James’s new album, Girl At The End Of The World, recorded with producer Max Dingel with input from Brian Eno (“he always brings something contrary or unusual to the process”), has just been released and it’s James doing what they do best, their own thing, irrespective of whatever else is going on. Allied to the eccentric lyrics and catchy hooks are dance beats and euphoric electronica.
It’s an accomplished album from a band still at the height of their powers after all this time. But that doesn’t mean it was a doddle to make. Not by any means.
“Bands talk about that difficult second album but it’s the trickster 14th one that’s the real ************,” says singer Tim Booth on recording Girl At The End Of The World. As with their last album, 2014’s Le Petit Mort, the new long player was recorded in the Scottish Highlands with the band retreating to an 18th century coaching inn and setting up the creative environment they needed.
“There was no deliberate plan to make it dancey,” says Saul. “We just got in a room together and made some noise. We often write to a drum machine and set it at 120bpm with a kick drum keeping time so that makes it quite dancey. You end up with beats and pulses. The dance elements were more buried in the last album but they’re more overt now.”

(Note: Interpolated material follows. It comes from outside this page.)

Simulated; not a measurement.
{"series": "Wet etching by peracetic acid, as an oxidant, with 3 further water molecules: SiH₂(OH) bound to a substituted Si", "what_changes": "the group that leaves", "about": "These values are gathered from the members' own records, and the series may have further members that aren't given here. A pair of members is compared in the methods that have both. The methods disagree on it if two put it in opposite orders, each by more than any stated margin, and it's otherwise too close to tell if one is within that margin. Signs are counted likewise. A percentage is null where the mean size is within the margin. Agreement between methods doesn't show that they're right.", "quantities": [{"quantity": "the free-energy barrier at 25 °C, in kJ/mol, as the largest rise from the separate reactants, their complex or an intermediate", "methods_and_checks": ["Each cluster is a free molecule, whose name gives the bond that breaks after a dash, or as atoms 1 and 2 of its SMILES, and one step's rate isn't a film's etch rate. The functionals' values are def2-TZVPD single points by PySCF 2.15.1, in SMD water unless another continuum is named, on B3LYP-D4's structures, which a learned potential proposed, and with B3LYP-D4's vibrations. Any CCSD(T) is Psi4 1.11's DLPNO, with MP2's correction to the basis limit and ωB97M-V's solvation. The separate reactants are the cluster alone, and the etchant with its waters, each at 1 mol/L but for water, which is pure. These calculations missed their check against measurements. ωB97M-V's barriers are 14 kJ/mol (18%) off on average for molecules in water, and order 50 of 53 clearly different pairs rightly, but its differences are about as far off as the measured ones are large. Against films' etch rates it's 29 kJ/mol (31%) off for Si, Ge and their compounds, and 41 (51%) too low for metals' oxides. It orders only 25 of 35 clear pairs of films rightly, and wrongly makes nitride faster than silica in dilute HF, and Ge slower than Si in H₂O₂.", "In our oxidations by peroxides, ωB97M-V is on average 16 kJ/mol (about 16% of the barrier) above CCSD(T) at 38 highest saddles whose O–O is over 1.7 Å, by up to 31, but only 1 (about 2%) above at 94 shorter ones. So a barrier with a long O–O is probably too high, and its choice between two mechanisms with unlike O–O lengths is unreliable."], "members": [{"member": "SiH₂(OH)–SiH₃", "note": "Oxidation in several steps.", "ωB97M-V": 84.6, "PBE0-D3(BJ)": 74.0, "r²SCAN-D4": 54.1, "LC-ωPBE-D3(BJ)": 101.8, "ωB97M-V in C-PCM": 91.7}, {"member": "SiH₂(OH)–SiH₂OH", "note": "Oxidation in several steps.", "ωB97M-V": 73.5, "PBE0-D3(BJ)": 60.7, "r²SCAN-D4": 47.9, "LC-ωPBE-D3(BJ)": 87.8, "ωB97M-V in C-PCM": 78.7}, {"member": "SiH₂(OH)–Si(OH)₃", "note": "Oxidation in several steps.", "ωB97M-V": 75.1, "PBE0-D3(BJ)": 70.6, "r²SCAN-D4": 61.5, "LC-ωPBE-D3(BJ)": 77.8, "ωB97M-V in C-PCM": 86.5}, {"member": "SiH₂(OH)–SiH₂F", "note": "Oxidation in several steps.", "ωB97M-V": 64.2, "PBE0-D3(BJ)": 51.6, "r²SCAN-D4": 21.8, "LC-ωPBE-D3(BJ)": 81.4, "ωB97M-V in C-PCM": 75.2}, {"member": "SiH₂(OH)–SiH₂CH₃", "note": "Oxidation in several steps.", "ωB97M-V": 74.2, "PBE0-D3(BJ)": 69.8, "r²SCAN-D4": 61.1, "LC-ωPBE-D3(BJ)": 95.0, "ωB97M-V in C-PCM": 86.1}, {"member": "SiH₂(OH)–SiH₂BH₃⁻", "note": "Oxidation in several steps.", "ωB97M-V": 96.5, "PBE0-D3(BJ)": 89.9, "r²SCAN-D4": 82.6, "LC-ωPBE-D3(BJ)": 112.4, "ωB97M-V in C-PCM": 99.2}, {"member": "SiH₂(OH)–SiH₂PH₂", "note": "Oxidation in several steps.", "ωB97M-V": 83.7, "PBE0-D3(BJ)": 73.8, "r²SCAN-D4": 60.3, "LC-ωPBE-D3(BJ)": 100.0, "ωB97M-V in C-PCM": 92.0}], "agreement": {"margin": 4.0, "all methods": {"on_each_member's_sign": {"agree": 7, "disagree": 0}, "on_each_pair's_order": {"agree": 11, "disagree": 3, "too_close_to_tell": 7}}, "PBE0-D3(BJ) against ωB97M-V": {"on_each_member's_sign": {"agree": 7, "disagree": 0}, "on_each_pair's_order": {"agree": 14, "disagree": 0, "too_close_to_tell": 7}, "mean_difference": -8.77, "mean_absolute_difference_as_percent_of_the_mean_size": 11.1, "mean_absolute_difference_in_changes_between_members_as_percent_of_their_mean_size": 35.3}, "r²SCAN-D4 against ωB97M-V": {"on_each_member's_sign": {"agree": 7, "disagree": 0}, "on_each_pair's_order": {"agree": 13, "disagree": 2, "too_close_to_tell": 6}, "mean_difference": -23.2, "mean_absolute_difference_as_percent_of_the_mean_size": 29.4, "mean_absolute_difference_in_changes_between_members_as_percent_of_their_mean_size": 103.7}, "LC-ωPBE-D3(BJ) against ωB97M-V": {"on_each_member's_sign": {"agree": 7, "disagree": 0}, "on_each_pair's_order": {"agree": 16, "disagree": 0, "too_close_to_tell": 5}, "mean_difference": 14.9, "mean_absolute_difference_as_percent_of_the_mean_size": 18.9, "mean_absolute_difference_in_changes_between_members_as_percent_of_their_mean_size": 47.7}, "ωB97M-V in C-PCM against ωB97M-V": {"on_each_member's_sign": {"agree": 7, "disagree": 0}, "on_each_pair's_order": {"agree": 16, "disagree": 0, "too_close_to_tell": 5}, "mean_difference": 8.23, "mean_absolute_difference_as_percent_of_the_mean_size": 10.4, "mean_absolute_difference_in_changes_between_members_as_percent_of_their_mean_size": 34.1}}}, {"quantity": "the path's highest free energy above the separate reactants at 25 °C, in kJ/mol", "methods_and_checks": ["Each cluster is a free molecule, whose name gives the bond that breaks after a dash, or as atoms 1 and 2 of its SMILES, and one step's rate isn't a film's etch rate. The functionals' values are def2-TZVPD single points by PySCF 2.15.1, in SMD water unless another continuum is named, on B3LYP-D4's structures, which a learned potential proposed, and with B3LYP-D4's vibrations. Any CCSD(T) is Psi4 1.11's DLPNO, with MP2's correction to the basis limit and ωB97M-V's solvation. The separate reactants are the cluster alone, and the etchant with its waters, each at 1 mol/L but for water, which is pure. These calculations missed their check against measurements. ωB97M-V's barriers are 14 kJ/mol (18%) off on average for molecules in water, and order 50 of 53 clearly different pairs rightly, but its differences are about as far off as the measured ones are large. Against films' etch rates it's 29 kJ/mol (31%) off for Si, Ge and their compounds, and 41 (51%) too low for metals' oxides. It orders only 25 of 35 clear pairs of films rightly, and wrongly makes nitride faster than silica in dilute HF, and Ge slower than Si in H₂O₂.", "In our oxidations by peroxides, ωB97M-V is on average 16 kJ/mol (about 16% of the barrier) above CCSD(T) at 38 highest saddles whose O–O is over 1.7 Å, by up to 31, but only 1 (about 2%) above at 94 shorter ones. So a barrier with a long O–O is probably too high, and its choice between two mechanisms with unlike O–O lengths is unreliable."], "members": [{"member": "SiH₂(OH)–SiH₃", "ωB97M-V": 84.6, "PBE0-D3(BJ)": 74.0, "r²SCAN-D4": 54.1, "LC-ωPBE-D3(BJ)": 101.8, "ωB97M-V in C-PCM": 91.7}, {"member": "SiH₂(OH)–SiH₂OH", "ωB97M-V": 73.5, "PBE0-D3(BJ)": 60.7, "r²SCAN-D4": 47.9, "LC-ωPBE-D3(BJ)": 87.8, "ωB97M-V in C-PCM": 78.7}, {"member": "SiH₂(OH)–Si(OH)₃", "ωB97M-V": 75.1, "PBE0-D3(BJ)": 70.6, "r²SCAN-D4": 61.5, "LC-ωPBE-D3(BJ)": 77.8, "ωB97M-V in C-PCM": 86.5}, {"member": "SiH₂(OH)–SiH₂F", "ωB97M-V": 64.2, "PBE0-D3(BJ)": 51.6, "r²SCAN-D4": 21.8, "LC-ωPBE-D3(BJ)": 81.4, "ωB97M-V in C-PCM": 75.2}, {"member": "SiH₂(OH)–SiH₂CH₃", "ωB97M-V": 74.2, "PBE0-D3(BJ)": 69.8, "r²SCAN-D4": 61.1, "LC-ωPBE-D3(BJ)": 95.0, "ωB97M-V in C-PCM": 86.1}, {"member": "SiH₂(OH)–SiH₂BH₃⁻", "ωB97M-V": 96.5, "PBE0-D3(BJ)": 89.9, "r²SCAN-D4": 82.6, "LC-ωPBE-D3(BJ)": 112.4, "ωB97M-V in C-PCM": 99.2}, {"member": "SiH₂(OH)–SiH₂PH₂", "ωB97M-V": 83.7, "PBE0-D3(BJ)": 73.8, "r²SCAN-D4": 60.3, "LC-ωPBE-D3(BJ)": 100.0, "ωB97M-V in C-PCM": 92.0}], "agreement": {"margin": 4.0, "all methods": {"on_each_member's_sign": {"agree": 7, "disagree": 0}, "on_each_pair's_order": {"agree": 11, "disagree": 3, "too_close_to_tell": 7}}, "PBE0-D3(BJ) against ωB97M-V": {"on_each_member's_sign": {"agree": 7, "disagree": 0}, "on_each_pair's_order": {"agree": 14, "disagree": 0, "too_close_to_tell": 7}, "mean_difference": -8.77, "mean_absolute_difference_as_percent_of_the_mean_size": 11.1, "mean_absolute_difference_in_changes_between_members_as_percent_of_their_mean_size": 35.3}, "r²SCAN-D4 against ωB97M-V": {"on_each_member's_sign": {"agree": 7, "disagree": 0}, "on_each_pair's_order": {"agree": 13, "disagree": 2, "too_close_to_tell": 6}, "mean_difference": -23.2, "mean_absolute_difference_as_percent_of_the_mean_size": 29.4, "mean_absolute_difference_in_changes_between_members_as_percent_of_their_mean_size": 103.7}, "LC-ωPBE-D3(BJ) against ωB97M-V": {"on_each_member's_sign": {"agree": 7, "disagree": 0}, "on_each_pair's_order": {"agree": 16, "disagree": 0, "too_close_to_tell": 5}, "mean_difference": 14.9, "mean_absolute_difference_as_percent_of_the_mean_size": 18.9, "mean_absolute_difference_in_changes_between_members_as_percent_of_their_mean_size": 47.7}, "ωB97M-V in C-PCM against ωB97M-V": {"on_each_member's_sign": {"agree": 7, "disagree": 0}, "on_each_pair's_order": {"agree": 16, "disagree": 0, "too_close_to_tell": 5}, "mean_difference": 8.23, "mean_absolute_difference_as_percent_of_the_mean_size": 10.4, "mean_absolute_difference_in_changes_between_members_as_percent_of_their_mean_size": 34.1}}}, {"quantity": "the free energy of the whole reaction with the neutral reagent, between separate molecules with no explicit water at 25 °C, in kJ/mol", "methods_and_checks": ["Each cluster is a free molecule, whose name gives the bond that breaks after a dash, or as atoms 1 and 2 of its SMILES, and one step's rate isn't a film's etch rate. The functionals' values are def2-TZVPD single points by PySCF 2.15.1, in SMD water unless another continuum is named, on B3LYP-D4's structures, which a learned potential proposed, and with B3LYP-D4's vibrations. Any CCSD(T) is Psi4 1.11's DLPNO, with MP2's correction to the basis limit and ωB97M-V's solvation. The separate reactants are the cluster alone, and the etchant with its waters, each at 1 mol/L but for water, which is pure.", "Against eight measured equilibria, ωB97M-V's net reactions are 28 kJ/mol (109%) too favourable for the four in which HF replaces a borate's OH, and 6 (47%) off on average for the rest."], "members": [{"member": "SiH₂(OH)–SiH₃", "ωB97M-V": -540.4, "PBE0-D3(BJ)": -511.4, "r²SCAN-D4": -519.3, "LC-ωPBE-D3(BJ)": -529.2, "CCSD(T)": -547.4, "ωB97M-V in C-PCM": -540.6}, {"member": "SiH₂(OH)–SiH₂OH", "ωB97M-V": -574.1, "PBE0-D3(BJ)": -544.8, "r²SCAN-D4": -553.9, "LC-ωPBE-D3(BJ)": -562.2, "CCSD(T)": -581.5, "ωB97M-V in C-PCM": -574.4}, {"member": "SiH₂(OH)–Si(OH)₃", "ωB97M-V": -585.9, "PBE0-D3(BJ)": -558.0, "r²SCAN-D4": -567.7, "LC-ωPBE-D3(BJ)": -574.6, "CCSD(T)": -594.0, "ωB97M-V in C-PCM": -586.2}, {"member": "SiH₂(OH)–SiH₂F", "ωB97M-V": -574.0, "PBE0-D3(BJ)": -545.5, "r²SCAN-D4": -554.7, "LC-ωPBE-D3(BJ)": -562.4, "CCSD(T)": -582.0, "ωB97M-V in C-PCM": -574.2}, {"member": "SiH₂(OH)–SiH₂CH₃", "ωB97M-V": -553.6, "PBE0-D3(BJ)": -523.7, "r²SCAN-D4": -532.3, "LC-ωPBE-D3(BJ)": -542.3, "CCSD(T)": -559.8, "ωB97M-V in C-PCM": -552.9}, {"member": "SiH₂(OH)–SiH₂BH₃⁻", "ωB97M-V": -537.1, "PBE0-D3(BJ)": -507.8, "r²SCAN-D4": -515.4, "LC-ωPBE-D3(BJ)": -526.9, "CCSD(T)": -542.8, "ωB97M-V in C-PCM": -538.2}, {"member": "SiH₂(OH)–SiH₂PH₂", "ωB97M-V": -539.2, "PBE0-D3(BJ)": -508.9, "r²SCAN-D4": -517.0, "LC-ωPBE-D3(BJ)": -528.3, "CCSD(T)": -545.1, "ωB97M-V in C-PCM": -540.0}], "agreement": {"margin": 4.0, "all methods": {"on_each_member's_sign": {"agree": 7, "disagree": 0}, "on_each_pair's_order": {"agree": 17, "disagree": 0, "too_close_to_tell": 4}}, "PBE0-D3(BJ) against ωB97M-V": {"on_each_member's_sign": {"agree": 7, "disagree": 0}, "on_each_pair's_order": {"agree": 17, "disagree": 0, "too_close_to_tell": 4}, "mean_difference": 29.2, "mean_absolute_difference_as_percent_of_the_mean_size": 5.2, "mean_absolute_difference_in_changes_between_members_as_percent_of_their_mean_size": 4.1}, "r²SCAN-D4 against ωB97M-V": {"on_each_member's_sign": {"agree": 7, "disagree": 0}, "on_each_pair's_order": {"agree": 17, "disagree": 0, "too_close_to_tell": 4}, "mean_difference": 20.6, "mean_absolute_difference_as_percent_of_the_mean_size": 3.7, "mean_absolute_difference_in_changes_between_members_as_percent_of_their_mean_size": 7.2}, "LC-ωPBE-D3(BJ) against ωB97M-V": {"on_each_member's_sign": {"agree": 7, "disagree": 0}, "on_each_pair's_order": {"agree": 17, "disagree": 0, "too_close_to_tell": 4}, "mean_difference": 11.2, "mean_absolute_difference_as_percent_of_the_mean_size": 2.0, "mean_absolute_difference_in_changes_between_members_as_percent_of_their_mean_size": 2.6}, "CCSD(T) against ωB97M-V": {"on_each_member's_sign": {"agree": 7, "disagree": 0}, "on_each_pair's_order": {"agree": 17, "disagree": 0, "too_close_to_tell": 4}, "mean_difference": -6.9, "mean_absolute_difference_as_percent_of_the_mean_size": 1.2, "mean_absolute_difference_in_changes_between_members_as_percent_of_their_mean_size": 5.0}, "ωB97M-V in C-PCM against ωB97M-V": {"on_each_member's_sign": {"agree": 7, "disagree": 0}, "on_each_pair's_order": {"agree": 17, "disagree": 0, "too_close_to_tell": 4}, "mean_difference": -0.314, "mean_absolute_difference_as_percent_of_the_mean_size": 0.1, "mean_absolute_difference_in_changes_between_members_as_percent_of_their_mean_size": 2.7}}}]}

Saul has recently moved up to the Highlands with his family and, having spent most of his childhood in Scotland, felt very comfortable to be back recording north of the border.
“As you get older you gravitate towards where you’re from,” he said. “The north of Scotland, you either get it or you don’t. It’s not for the faint-hearted but it’s not as isolated as you might imagine. You do have neighbours and there is a real sense of togetherness. You look after each other, the landscape can be brutal but the people are really cool.”
Singer Tim Booth describes making the album as “a collaborative process allowing ample room for improvisation, intuition, skill and dumb luck.”
Saul says making it in the Highlands was “a chance to get away from any distractions. You can just get your head down.”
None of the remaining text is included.